**What the exercise asks:**
Reproduce, please, only the lines from the first line below to the line containing "with Bader's analysis", inclusive.

**Recorded data:**
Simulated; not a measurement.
{"formula": "Ni8Ir2Zn", "space_group": "C2/m", "property": "Bader charges", "method": {"name": "r²SCAN, with Bader's analysis of the density", "program": "our DFT code", "known_error": "In our tests on over 100 crystals, our DFT code's and VASP's mean charges of an element differed by 0.01 e in the median, and by about 0.3 e at most, in perchlorates, where our DFT code's match a calculation with all the electrons."}, "notes": ["Sites are numbered by element in the order of the structure's list, and are given only where an element's atoms differ by 0.05 e or more.", "A Bader charge is not an oxidation state: in a salt it's usually smaller, and in an alloy it also counts how the atoms share the space.", "Our own script averages the atoms' charges, and gives any maximum of the density on a bond between two like atoms of a non-metal or metalloid to those atoms.", "Electrons between the atoms, as in an electride, count as an atom's unless the density has a maximum there.", "The values leave out spin–orbit coupling.", "The remaining notes are on the crystal's structure and ground state.", "r²SCAN can give a metal moments that are too large, or that the real one lacks, and can choose the wrong order."], "values": {"mean_charges_e": {"Ni": 0.06, "Ir": -0.4, "Zn": 0.3}, "charges_of_unlike_sites_e": {"Ni1": 0.09, "Ni2": 0.09, "Ni3": 0.06, "Ni4": 0.0}, "mean_basin_volumes_Å3": {"Ni": 10.6, "Ir": 15.5, "Zn": 10.8}}, "structure": {"cell": {"a": 12.881, "b": 3.594, "c": 5.677, "beta": 105.68}, "sites": [["Ni", "4i", 0.0875, 0, 0.4549], ["Ni", "4i", 0.1809, 0, 0.9137], ["Ni", "4i", 0.3663, 0, 0.8205], ["Ni", "4i", 0.4543, 0, 0.2759], ["Ir", "4i", 0.2743, 0, 0.3579], ["Zn", "2a", 0, 0, 0]], "relaxed_in": "r²SCAN", "starting_structure": "a calculated one from the Alexandria database"}, "ground_state": {"method": "r²SCAN", "program": "our DFT code", "energy_above_hull_meV_per_atom": 19, "magnetic_order": "ferromagnetic"}, "run_times": {"this_property": ["Our DFT code, r²SCAN single point with Bader charges (11 atoms, 800 k-points, spin-polarised): 2.8 min on 16 vCPUs (Intel Xeon)."]}}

61.1]}, "mean_static_permittivity": {"r²SCAN+rVV10": 167, "PBEsol": 131, "LDA": 114}, "principal_static_permittivities": {"r²SCAN+rVV10": [75.0, 130, 296], "PBEsol": [78.4, 122, 192], "LDA": [60.7, 98.7, 183]}, "optical_permittivity_along_a_b_c": {"PBEsol on the r²SCAN+rVV10 structure": [5.67, 5.77, 5.74], "PBEsol": [5.64, 5.73, 5.72], "LDA": [5.65, 5.78, 5.74]}, "normal to the film": {"static_permittivity's_numerical_range": {"r²SCAN+rVV10": [118, 147], "PBEsol": [105, 121], "LDA": [99.5, 119]}, "permittivity_between_fields_of_±1_MV_per_cm": {"r²SCAN+rVV10": 115, "PBEsol": 136, "LDA": 98.1}, "polarisation_gained_in_each_field_uC_per_cm2": {"r²SCAN+rVV10": [12.18, 8.05], "PBEsol": [15.95, 8.03], "LDA": [9.77, 7.43]}, "energy_stored_in_each_field_J_per_cm3": {"r²SCAN+rVV10": [4.81, 3.68], "PBEsol": [6.91, 3.76], "LDA": [4.63, 3.44]}}, "soft_mode_along_a_b_c_per_cm": {"r²SCAN+rVV10": [75, 60, 140], "PBEsol": [62, 62, 134], "LDA": [92, 93, 160]}, "its_share_of_the_ions'_permittivity": {"r²SCAN+rVV10": [0.22, 0.19, 0.23], "PBEsol": [0.16, 0.12, 0.26], "LDA": [0.21, 0.7, 0.24]}, "the_cell's_lowest_and_highest_optical_vibration_per_cm": {"PBEsol": [56, 796]}, "gap_eV": {"r²SCAN+rVV10": 2.33, "PBEsol": 2.04, "LDA": 1.99, "HSE06": 3.47, "dielectric-dependent hybrid": 3.53}, "dielectric-dependent_hybrid's_share_of_exact_exchange": 0.175, "space_group": {"r²SCAN+rVV10": "P1, with a polar distortion", "PBEsol": "P1, with a polar distortion", "LDA": "P1, with a polar distortion"}, "a_b_c_A": {"r²SCAN+rVV10":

**Reply:**
Simulated; not a measurement.
{"formula": "Ni8Ir2Zn", "space_group": "C2/m", "property": "Bader charges", "method": {"name": "r²SCAN, with Bader's analysis of the density", "program": "our DFT code", "known_error": "In our tests on over 100 crystals, our DFT code's and VASP's mean charges of an element differed by 0.01 e in the median, and by about 0.3 e at most, in perchlorates, where our DFT code's match a calculation with all the electrons."}, "notes": ["Sites are numbered by element in the order of the structure's list, and are given only where an element's atoms differ by 0.05 e or more.", "A Bader charge is not an oxidation state: in a salt it's usually smaller, and in an alloy it also counts how the atoms share the space.", "Our own script averages the atoms' charges, and gives any maximum of the density on a bond between two like atoms of a non-metal or metalloid to those atoms.", "Electrons between the atoms, as in an electride, count as an atom's unless the density has a maximum there.", "The values leave out spin–orbit coupling.", "The remaining notes are on the crystal's structure and ground state.", "r²SCAN can give a metal moments that are too large, or that the real one lacks, and can choose the wrong order."], "values": {"mean_charges_e": {"Ni": 0.06, "Ir": -0.4, "Zn": 0.3}, "charges_of_unlike_sites_e": {"Ni1": 0.09, "Ni2": 0.09, "Ni3": 0.06, "Ni4": 0.0}, "mean_basin_volumes_Å3": {"Ni": 10.6, "Ir": 15.5, "Zn": 10.8}}, "structure": {"cell": {"a": 12.881, "b": 3.594, "c": 5.677, "beta": 105.68}, "sites": [["Ni", "4i", 0.0875, 0, 0.4549], ["Ni", "4i", 0.1809, 0, 0.9137], ["Ni", "4i", 0.3663, 0, 0.8205], ["Ni", "4i", 0.4543, 0, 0.2759], ["Ir", "4i", 0.2743, 0, 0.3579], ["Zn", "2a", 0, 0, 0]], "relaxed_in": "r²SCAN", "starting_structure": "a calculated one from the Alexandria database"}, "ground_state": {"method": "r²SCAN", "program": "our DFT code", "energy_above_hull_meV_per_atom": 19, "magnetic_order": "ferromagnetic"}, "run_times": {"this_property": ["Our DFT code, r²SCAN single point with Bader charges (11 atoms, 800 k-points, spin-polarised): 2.8 min on 16 vCPUs (Intel Xeon)."]}}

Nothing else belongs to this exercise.